▶ [What to work on]
According to the forum post about making a lazily evaluated C# property more concise, which keyword does the compiler message describe as not valid in a static property, static method, or static field initializer?

▶ [Document passage]
-------

Reputation: 6103
Here is an example of a property I have, coded as simply as possible
private IEnumerable<int> _blocks;
private bool _blocksEvaluated;
public IEnumerable<int> Blocks
{
get
{
if (!_blocksEvaluated)
{
_blocksEvaluated = true;
_blocks = this.CalculateBlocks(0).FirstOrDefault();
}
return _blocks;
}
}
This is verbose; I would like to make it more concise if possible. The following would be acceptable...
private Lazy<IEnumerable<int>> _blocks =
new Lazy<IEnumerable<int>>(() => this.CalculateBlocks(0).FirstOrDefault());
... but it doesn't compile.
Keyword 'this' is not valid in a static property, static method, or static field initializer
So I came up with the following
struct MyLazy<TResult>
{
private bool evaluated;
private TResult result;
public TResult Evaluate(Func<TResult> func)
{
if (!evaluated)

-------

▶ [Supplied records]
Simulation summary

With DFT-PBEsol, we obtain for ZrTi2N3(10-10) surface (space group P-3m1) (10.7 Å thin film) a work function Φ of 4.0 eV.
With DFT-PBE, we obtain for Al2O3(11-20) surface (space group R3m) (9.1 Å thin film) a surface energy per unit area of 1.4 J/m2. In the lab, Al2O3 (phase not stated) shows a mean surface energy of 0.905 J/m² (polycrystal).
Calculations on an Au-for-Pt substitution (Au_Pt) in A15 Mo3Pt (space group Pm-3n) (25% Au substitution) with DFT-PBE yield an average DOS within approximately ±0.4 eV of the Fermi level of 0.889 states/eV per atom.
With optB88-vdW, we obtain for In3PAs2(010) surface (space group Imm2) (12.8 Å thin film) a valence band maximum below the vacuum level of 5.1 eV.
With DFT (LDA), we obtain for a neutral vacancy on the Ga sublattice (V_Ga) in GaNbO4 (space group Pmc21) (24 atoms per supercell) a cell spin magnetic moment of 1 Bohr magnetons and a max. atomic spin moment ms of 0.617 Bohr magnetons.
With MACE-MPA-0 (machine-learned potential), we obtain for the (100) surface of MoFeAl (space group I4mm) (4.2 Å film) a surface energy per unit area of 2.5 J/m2.
Calculations on ZrGe2Si3O12 (space group P1) with DFT-r2SCAN yield an effective mass of electrons of 0.59 m_e.
Calculations on a neutral Hg-on-S antisite (Hg_S) (next to 4 Zn) in HgZn2S3 (space group P63mc) (36 atoms per supercell) with DFT-PBE yield an average outward displacement of the defect's nearest neighbors of 0.290 Å and a largest atomic shift in the host crystal of 0.346 Å.
Calculations on FeCo7 (space group P-6m2) with DFT-PBEsol yield a calculated VBM–CBM gap of 0.0 eV.
With DFT-PBE, we obtain for Si7C3 (space group Cm) a unit-cell parameter a of 5.639 Å, a cell parameter along the b axis of 3.256 Å and a unit cell dimension c of 14.82 Å.
With DFT-PBEsol, we obtain for a N-for-O substitution (N_O) (site 3 of 3) in Ta2O5 (space group Pmmn) (5% N substitution) (remark: doubtful) a cell spin magnetic moment of 1.001 Bohr magnetons and a max. atomic spin moment ms of 0.456 Bohr magnetons.
With DFT-PBE, we obtain for ordered FeTe0.5S1.5 (space group Pm) (remark: doubtful: the gap is so narrow that the bands may be inverted) an orientationally averaged effective hole mass (harmonic average) of 0.692 m_e.
Calculations on InGa2AlO6 (space group Cm) with DFT-PBE yield a V/N of 11 A^3/atom.
Calculations on Na2Li2AgCl3Br2 (space group Imm2) with PET-MAD-S 1.6 (machine-learned potential) yield a V/N of 22 A^3/atom.
With DFT-PBE, we obtain for the (100) surface of Y3Ag2 (space group P4/mbm) (12.5 Å film) a surface energy per unit area of 1.0 J/m2.
With DFT-PBEsol, we obtain for a Ga-for-Sn substitution (Ga_Sn) (next to 6 S) in ordered SnS1.75Se0.25 (space group R3m) (1 of 8 replaced) (remark: doubtful: it includes the strain energy of another functional's geometry) a substitutional energy of 0.9 eV.
With DFT-PBE, we obtain for Sr2HfZrO6 (space group I4/m) (remark: doubtful: the cell and its end members may not have kept one structure) an excess enthalpy over a mechanical mixture of I4/mcm SrZrO3 and I4/mcm SrHfO3 of 0.116 meV per atom.
With DFT-PBE, we obtain for alpha-KBH4 (space group F-43m) (remark: doubtful) a V/N of 12 A^3/atom. When KBH4 (P42/nmc) is measured, the volume is 12.01 Å³/atom (diffraction).
With DFT-r2SCAN, we obtain for a sheet of WS2 (space group P63/mmc) (layer number N = 1) (remark: doubtful: it includes the strain energy of another functional's geometry) a formation energy of -0.9 eV per atom.
Calculations on B31 NiSi(100) surface (15.3 Å thin film) with DFT-PBEsol yield an average DOS within approximately ±0.2 eV of the Fermi level of 0.401 states/eV per atom.
With RPBE, we obtain for NaLiTa2O6 (space group R3) (remark: doubtful: it relaxed to a cell whose proportions differ from the given one's by over 8%) a V/N of 14 A^3/atom.
Calculations on Ti(111) surface (space group Fm-3m) (9.5 Å thin film) with DFT-PBEsol yield an average DOS within approximately ±0.2 eV of the Fermi level of 2.016 states/eV per atom.
Calculations on a neutral Zr vacancy in ZrO2 (space group Pnma) (24-atom cell) with DFT-r2SCAN yield a cell spin magnetic moment of 4 Bohr magnetons and a max. atomic spin moment ms of 0.746 Bohr magnetons.
With DFT-HSE06, we obtain for ordered InTe0.5S0.5(100) surface (space group Pmn21) (8.4 Å thin film) a calculated lowest direct band-gap energy E_dir of 1.520 eV.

-------

▶ [Expected answer]
The keyword 'this'.